Work required:
Below are lines of data; restate word for word those running from the line containing "1. KAg2InSb2 [P21/m]: GGA-PBE" to the line containing "thin film, around", inclusive, and no others.

Source material:
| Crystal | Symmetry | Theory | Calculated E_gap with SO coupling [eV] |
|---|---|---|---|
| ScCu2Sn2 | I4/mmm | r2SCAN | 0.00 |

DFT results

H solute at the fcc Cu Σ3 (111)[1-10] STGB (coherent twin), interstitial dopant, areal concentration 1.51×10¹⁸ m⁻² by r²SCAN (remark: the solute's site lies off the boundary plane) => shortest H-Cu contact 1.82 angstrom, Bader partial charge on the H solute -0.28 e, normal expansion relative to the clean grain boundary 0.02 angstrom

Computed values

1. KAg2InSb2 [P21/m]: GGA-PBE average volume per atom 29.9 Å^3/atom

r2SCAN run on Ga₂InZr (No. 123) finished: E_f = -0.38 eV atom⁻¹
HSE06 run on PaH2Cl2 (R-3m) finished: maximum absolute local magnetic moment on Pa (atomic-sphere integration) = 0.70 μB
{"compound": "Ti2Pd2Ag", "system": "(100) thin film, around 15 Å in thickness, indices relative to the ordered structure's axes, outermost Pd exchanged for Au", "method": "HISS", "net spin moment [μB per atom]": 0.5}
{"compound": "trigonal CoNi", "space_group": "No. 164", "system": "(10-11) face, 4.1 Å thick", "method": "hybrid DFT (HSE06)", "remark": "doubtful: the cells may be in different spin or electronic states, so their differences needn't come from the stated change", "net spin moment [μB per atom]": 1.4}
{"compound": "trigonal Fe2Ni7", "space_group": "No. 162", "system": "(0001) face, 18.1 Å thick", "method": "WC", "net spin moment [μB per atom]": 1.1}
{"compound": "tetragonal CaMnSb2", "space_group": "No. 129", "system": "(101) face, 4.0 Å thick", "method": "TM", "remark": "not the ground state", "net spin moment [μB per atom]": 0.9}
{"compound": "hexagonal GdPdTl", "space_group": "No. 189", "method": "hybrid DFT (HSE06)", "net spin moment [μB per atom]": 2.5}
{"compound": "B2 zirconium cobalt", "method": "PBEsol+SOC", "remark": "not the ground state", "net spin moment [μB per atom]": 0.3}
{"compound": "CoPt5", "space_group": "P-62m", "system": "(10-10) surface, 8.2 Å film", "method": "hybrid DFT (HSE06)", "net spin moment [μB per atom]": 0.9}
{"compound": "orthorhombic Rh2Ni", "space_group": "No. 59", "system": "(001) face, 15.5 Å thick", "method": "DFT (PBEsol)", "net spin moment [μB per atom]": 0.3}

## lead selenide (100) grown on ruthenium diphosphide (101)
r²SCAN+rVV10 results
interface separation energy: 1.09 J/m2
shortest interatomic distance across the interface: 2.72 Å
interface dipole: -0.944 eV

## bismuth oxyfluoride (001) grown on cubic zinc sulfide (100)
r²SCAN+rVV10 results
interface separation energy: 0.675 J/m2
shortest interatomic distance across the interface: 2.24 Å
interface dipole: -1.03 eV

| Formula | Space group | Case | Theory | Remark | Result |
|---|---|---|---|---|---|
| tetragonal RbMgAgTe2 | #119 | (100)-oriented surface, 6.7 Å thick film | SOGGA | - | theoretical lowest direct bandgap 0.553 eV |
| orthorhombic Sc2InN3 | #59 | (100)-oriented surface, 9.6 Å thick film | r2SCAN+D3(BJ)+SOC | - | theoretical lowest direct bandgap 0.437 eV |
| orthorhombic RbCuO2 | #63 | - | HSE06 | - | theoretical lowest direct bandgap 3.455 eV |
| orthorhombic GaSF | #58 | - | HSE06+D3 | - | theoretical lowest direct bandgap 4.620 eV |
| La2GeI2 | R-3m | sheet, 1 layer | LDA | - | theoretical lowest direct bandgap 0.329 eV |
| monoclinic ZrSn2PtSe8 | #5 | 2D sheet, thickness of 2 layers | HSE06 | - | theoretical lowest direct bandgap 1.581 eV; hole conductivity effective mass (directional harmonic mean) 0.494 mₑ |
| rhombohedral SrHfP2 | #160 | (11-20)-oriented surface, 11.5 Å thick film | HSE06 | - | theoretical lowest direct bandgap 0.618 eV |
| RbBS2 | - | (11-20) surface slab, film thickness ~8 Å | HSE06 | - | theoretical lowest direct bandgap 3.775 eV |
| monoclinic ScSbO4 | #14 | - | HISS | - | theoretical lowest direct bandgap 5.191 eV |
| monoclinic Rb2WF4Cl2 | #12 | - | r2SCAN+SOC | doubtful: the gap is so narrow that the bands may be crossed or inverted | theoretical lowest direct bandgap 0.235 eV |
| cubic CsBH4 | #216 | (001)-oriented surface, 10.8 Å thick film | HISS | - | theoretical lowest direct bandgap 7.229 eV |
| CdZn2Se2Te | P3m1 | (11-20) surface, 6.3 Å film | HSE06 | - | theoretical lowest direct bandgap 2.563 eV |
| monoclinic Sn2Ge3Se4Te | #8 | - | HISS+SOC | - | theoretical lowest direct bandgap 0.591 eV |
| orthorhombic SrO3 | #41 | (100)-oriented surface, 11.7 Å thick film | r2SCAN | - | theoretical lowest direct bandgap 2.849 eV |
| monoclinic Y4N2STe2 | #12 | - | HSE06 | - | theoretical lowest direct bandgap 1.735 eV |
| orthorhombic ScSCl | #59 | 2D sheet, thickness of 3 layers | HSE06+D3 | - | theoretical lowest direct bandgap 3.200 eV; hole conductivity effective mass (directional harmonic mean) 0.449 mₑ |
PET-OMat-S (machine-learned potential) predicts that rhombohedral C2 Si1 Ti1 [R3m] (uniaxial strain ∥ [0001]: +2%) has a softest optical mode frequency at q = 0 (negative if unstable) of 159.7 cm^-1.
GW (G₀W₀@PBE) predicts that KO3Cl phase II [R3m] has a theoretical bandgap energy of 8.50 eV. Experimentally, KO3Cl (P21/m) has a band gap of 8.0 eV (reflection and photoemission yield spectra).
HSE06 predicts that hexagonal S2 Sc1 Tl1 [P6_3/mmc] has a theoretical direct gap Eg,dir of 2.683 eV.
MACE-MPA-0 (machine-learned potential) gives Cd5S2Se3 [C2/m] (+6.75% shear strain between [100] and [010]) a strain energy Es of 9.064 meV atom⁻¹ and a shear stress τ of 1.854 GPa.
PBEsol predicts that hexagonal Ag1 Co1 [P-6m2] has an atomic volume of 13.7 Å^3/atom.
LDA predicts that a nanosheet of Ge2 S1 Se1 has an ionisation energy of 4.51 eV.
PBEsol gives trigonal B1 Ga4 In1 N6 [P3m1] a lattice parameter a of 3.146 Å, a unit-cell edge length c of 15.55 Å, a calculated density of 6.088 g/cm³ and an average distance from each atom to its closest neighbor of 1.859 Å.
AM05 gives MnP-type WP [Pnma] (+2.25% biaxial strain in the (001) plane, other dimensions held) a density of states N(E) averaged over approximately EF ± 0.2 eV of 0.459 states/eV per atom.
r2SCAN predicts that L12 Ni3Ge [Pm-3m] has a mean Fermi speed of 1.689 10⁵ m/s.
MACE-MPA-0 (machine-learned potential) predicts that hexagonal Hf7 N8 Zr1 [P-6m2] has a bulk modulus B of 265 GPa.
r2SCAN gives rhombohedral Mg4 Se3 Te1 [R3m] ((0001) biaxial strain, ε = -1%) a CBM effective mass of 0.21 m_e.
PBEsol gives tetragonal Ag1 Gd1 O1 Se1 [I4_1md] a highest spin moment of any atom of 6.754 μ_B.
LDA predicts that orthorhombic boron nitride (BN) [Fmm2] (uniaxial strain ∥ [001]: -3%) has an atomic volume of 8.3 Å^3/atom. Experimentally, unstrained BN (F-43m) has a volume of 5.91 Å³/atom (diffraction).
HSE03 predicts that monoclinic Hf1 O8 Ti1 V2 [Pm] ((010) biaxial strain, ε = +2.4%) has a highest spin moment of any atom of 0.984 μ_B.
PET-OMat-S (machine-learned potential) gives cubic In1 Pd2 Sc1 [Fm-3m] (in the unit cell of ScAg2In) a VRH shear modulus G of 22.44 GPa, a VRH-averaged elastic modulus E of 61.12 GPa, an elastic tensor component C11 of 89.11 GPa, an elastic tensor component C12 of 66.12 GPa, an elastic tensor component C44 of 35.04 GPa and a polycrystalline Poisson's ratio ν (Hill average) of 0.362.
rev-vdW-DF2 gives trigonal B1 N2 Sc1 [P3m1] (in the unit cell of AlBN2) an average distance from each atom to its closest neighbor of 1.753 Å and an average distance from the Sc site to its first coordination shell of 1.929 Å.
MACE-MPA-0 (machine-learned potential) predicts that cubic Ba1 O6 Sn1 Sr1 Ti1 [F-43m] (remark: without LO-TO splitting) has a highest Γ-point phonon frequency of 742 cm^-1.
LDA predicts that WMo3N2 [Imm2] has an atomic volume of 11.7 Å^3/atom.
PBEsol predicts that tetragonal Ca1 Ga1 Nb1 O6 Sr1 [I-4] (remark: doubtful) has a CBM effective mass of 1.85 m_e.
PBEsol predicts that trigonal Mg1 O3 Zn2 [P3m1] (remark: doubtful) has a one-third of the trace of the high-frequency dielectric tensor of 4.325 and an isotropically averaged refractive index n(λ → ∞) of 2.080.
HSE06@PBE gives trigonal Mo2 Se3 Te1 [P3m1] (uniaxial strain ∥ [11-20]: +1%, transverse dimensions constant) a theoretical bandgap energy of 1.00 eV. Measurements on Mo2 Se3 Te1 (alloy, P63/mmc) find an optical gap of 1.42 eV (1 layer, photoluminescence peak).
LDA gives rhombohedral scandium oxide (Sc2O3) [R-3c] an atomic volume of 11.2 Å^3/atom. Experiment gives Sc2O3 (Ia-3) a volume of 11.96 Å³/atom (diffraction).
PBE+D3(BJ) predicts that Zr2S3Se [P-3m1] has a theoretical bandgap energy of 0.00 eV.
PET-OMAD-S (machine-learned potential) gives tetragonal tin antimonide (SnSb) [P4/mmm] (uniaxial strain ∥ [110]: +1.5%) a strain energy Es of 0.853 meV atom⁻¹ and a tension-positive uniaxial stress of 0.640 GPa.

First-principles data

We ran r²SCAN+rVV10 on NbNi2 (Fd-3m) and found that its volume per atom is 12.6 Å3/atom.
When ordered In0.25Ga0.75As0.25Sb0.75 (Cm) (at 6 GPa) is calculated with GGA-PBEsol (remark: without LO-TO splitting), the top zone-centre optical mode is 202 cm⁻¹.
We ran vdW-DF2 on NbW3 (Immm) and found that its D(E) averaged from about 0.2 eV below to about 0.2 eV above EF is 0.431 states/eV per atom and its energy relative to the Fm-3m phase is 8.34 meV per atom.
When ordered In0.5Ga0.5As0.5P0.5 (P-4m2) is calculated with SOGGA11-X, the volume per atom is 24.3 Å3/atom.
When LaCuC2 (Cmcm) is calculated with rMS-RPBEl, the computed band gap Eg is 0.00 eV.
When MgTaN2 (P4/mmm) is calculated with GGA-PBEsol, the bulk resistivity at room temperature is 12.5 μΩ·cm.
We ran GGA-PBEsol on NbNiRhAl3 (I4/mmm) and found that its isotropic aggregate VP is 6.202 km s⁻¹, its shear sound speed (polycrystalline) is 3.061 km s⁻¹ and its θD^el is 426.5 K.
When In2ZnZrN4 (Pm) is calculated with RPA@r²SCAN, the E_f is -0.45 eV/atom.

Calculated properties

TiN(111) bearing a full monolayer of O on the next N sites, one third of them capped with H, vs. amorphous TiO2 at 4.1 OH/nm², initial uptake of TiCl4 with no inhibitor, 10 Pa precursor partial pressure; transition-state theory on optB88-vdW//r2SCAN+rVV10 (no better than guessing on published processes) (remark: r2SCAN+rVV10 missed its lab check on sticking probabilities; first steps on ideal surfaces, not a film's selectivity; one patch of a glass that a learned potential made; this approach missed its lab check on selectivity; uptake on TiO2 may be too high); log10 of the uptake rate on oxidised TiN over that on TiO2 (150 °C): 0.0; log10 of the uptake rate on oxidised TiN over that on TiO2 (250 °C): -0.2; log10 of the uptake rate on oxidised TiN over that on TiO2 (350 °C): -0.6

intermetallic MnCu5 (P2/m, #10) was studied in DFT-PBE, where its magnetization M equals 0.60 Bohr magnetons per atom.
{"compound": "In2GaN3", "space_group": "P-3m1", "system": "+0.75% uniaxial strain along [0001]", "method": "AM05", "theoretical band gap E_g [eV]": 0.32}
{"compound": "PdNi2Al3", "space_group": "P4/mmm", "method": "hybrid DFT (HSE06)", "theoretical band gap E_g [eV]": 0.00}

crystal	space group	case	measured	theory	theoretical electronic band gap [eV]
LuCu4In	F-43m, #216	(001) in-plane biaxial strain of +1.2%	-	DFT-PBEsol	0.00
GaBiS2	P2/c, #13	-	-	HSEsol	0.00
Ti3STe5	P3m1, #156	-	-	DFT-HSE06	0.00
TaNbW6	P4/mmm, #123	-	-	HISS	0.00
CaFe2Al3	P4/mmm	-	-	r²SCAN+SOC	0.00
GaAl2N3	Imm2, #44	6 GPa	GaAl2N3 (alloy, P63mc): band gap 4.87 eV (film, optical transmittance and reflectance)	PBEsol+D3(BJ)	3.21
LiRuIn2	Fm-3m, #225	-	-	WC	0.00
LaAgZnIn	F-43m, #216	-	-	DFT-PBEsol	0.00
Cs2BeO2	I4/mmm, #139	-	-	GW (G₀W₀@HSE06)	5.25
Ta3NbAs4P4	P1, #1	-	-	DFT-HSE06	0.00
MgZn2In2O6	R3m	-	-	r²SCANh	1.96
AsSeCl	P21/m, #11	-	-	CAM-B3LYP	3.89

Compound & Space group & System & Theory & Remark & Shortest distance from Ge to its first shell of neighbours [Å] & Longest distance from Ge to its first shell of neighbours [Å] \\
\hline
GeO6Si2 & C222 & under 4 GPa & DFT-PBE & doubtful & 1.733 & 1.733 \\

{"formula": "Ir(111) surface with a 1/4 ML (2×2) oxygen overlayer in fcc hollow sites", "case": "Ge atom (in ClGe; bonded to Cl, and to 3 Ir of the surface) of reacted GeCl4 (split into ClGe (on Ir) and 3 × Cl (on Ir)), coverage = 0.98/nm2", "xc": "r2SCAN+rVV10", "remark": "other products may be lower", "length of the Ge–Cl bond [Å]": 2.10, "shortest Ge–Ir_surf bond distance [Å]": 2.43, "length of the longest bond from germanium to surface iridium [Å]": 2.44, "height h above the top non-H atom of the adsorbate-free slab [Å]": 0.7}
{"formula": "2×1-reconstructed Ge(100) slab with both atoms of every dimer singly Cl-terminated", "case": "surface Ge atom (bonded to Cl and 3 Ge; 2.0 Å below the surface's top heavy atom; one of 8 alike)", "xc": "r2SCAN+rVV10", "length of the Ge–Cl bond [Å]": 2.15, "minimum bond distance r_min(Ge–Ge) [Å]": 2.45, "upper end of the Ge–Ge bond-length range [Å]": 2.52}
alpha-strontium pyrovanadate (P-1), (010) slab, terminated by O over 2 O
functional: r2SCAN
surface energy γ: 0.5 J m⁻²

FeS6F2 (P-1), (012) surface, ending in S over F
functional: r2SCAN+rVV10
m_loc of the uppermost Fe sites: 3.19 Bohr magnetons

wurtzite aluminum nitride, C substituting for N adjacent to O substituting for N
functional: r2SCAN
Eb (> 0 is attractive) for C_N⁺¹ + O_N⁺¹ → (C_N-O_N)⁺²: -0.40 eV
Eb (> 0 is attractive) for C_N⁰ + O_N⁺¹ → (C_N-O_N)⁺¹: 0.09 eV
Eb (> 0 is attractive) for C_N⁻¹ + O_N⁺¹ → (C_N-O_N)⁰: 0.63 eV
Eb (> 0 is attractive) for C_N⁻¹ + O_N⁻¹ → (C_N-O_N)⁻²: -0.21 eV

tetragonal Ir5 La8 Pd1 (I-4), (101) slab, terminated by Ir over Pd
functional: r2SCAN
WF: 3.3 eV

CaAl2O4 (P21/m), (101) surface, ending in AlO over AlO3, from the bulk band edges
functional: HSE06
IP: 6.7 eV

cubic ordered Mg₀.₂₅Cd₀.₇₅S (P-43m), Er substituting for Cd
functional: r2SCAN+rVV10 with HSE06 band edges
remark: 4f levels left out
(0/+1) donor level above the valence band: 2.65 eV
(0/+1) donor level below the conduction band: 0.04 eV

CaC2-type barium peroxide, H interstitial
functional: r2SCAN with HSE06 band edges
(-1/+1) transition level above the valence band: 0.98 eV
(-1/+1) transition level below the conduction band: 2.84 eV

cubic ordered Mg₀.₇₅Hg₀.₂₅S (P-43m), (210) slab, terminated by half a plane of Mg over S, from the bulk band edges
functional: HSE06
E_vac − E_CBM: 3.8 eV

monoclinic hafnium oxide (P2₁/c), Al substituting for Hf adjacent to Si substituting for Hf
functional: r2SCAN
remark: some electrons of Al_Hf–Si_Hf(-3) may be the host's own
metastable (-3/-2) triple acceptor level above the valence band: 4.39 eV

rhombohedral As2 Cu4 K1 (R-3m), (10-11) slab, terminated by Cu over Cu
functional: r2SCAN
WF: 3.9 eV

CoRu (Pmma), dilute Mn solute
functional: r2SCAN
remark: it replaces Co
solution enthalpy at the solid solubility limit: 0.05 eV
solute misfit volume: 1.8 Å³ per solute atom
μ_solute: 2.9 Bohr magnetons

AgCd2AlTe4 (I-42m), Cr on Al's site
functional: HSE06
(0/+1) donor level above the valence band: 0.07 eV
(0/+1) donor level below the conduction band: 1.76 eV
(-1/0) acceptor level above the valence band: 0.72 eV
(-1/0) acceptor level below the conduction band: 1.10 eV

Result below:
1. KAg2InSb2 [P21/m]: GGA-PBE average volume per atom 29.9 Å^3/atom

r2SCAN run on Ga₂InZr (No. 123) finished: E_f = -0.38 eV atom⁻¹
HSE06 run on PaH2Cl2 (R-3m) finished: maximum absolute local magnetic moment on Pa (atomic-sphere integration) = 0.70 μB
{"compound": "Ti2Pd2Ag", "system": "(100) thin film, around 15 Å in thickness, indices relative to the ordered structure's axes, outermost Pd exchanged for Au", "method": "HISS", "net spin moment [μB per atom]": 0.5}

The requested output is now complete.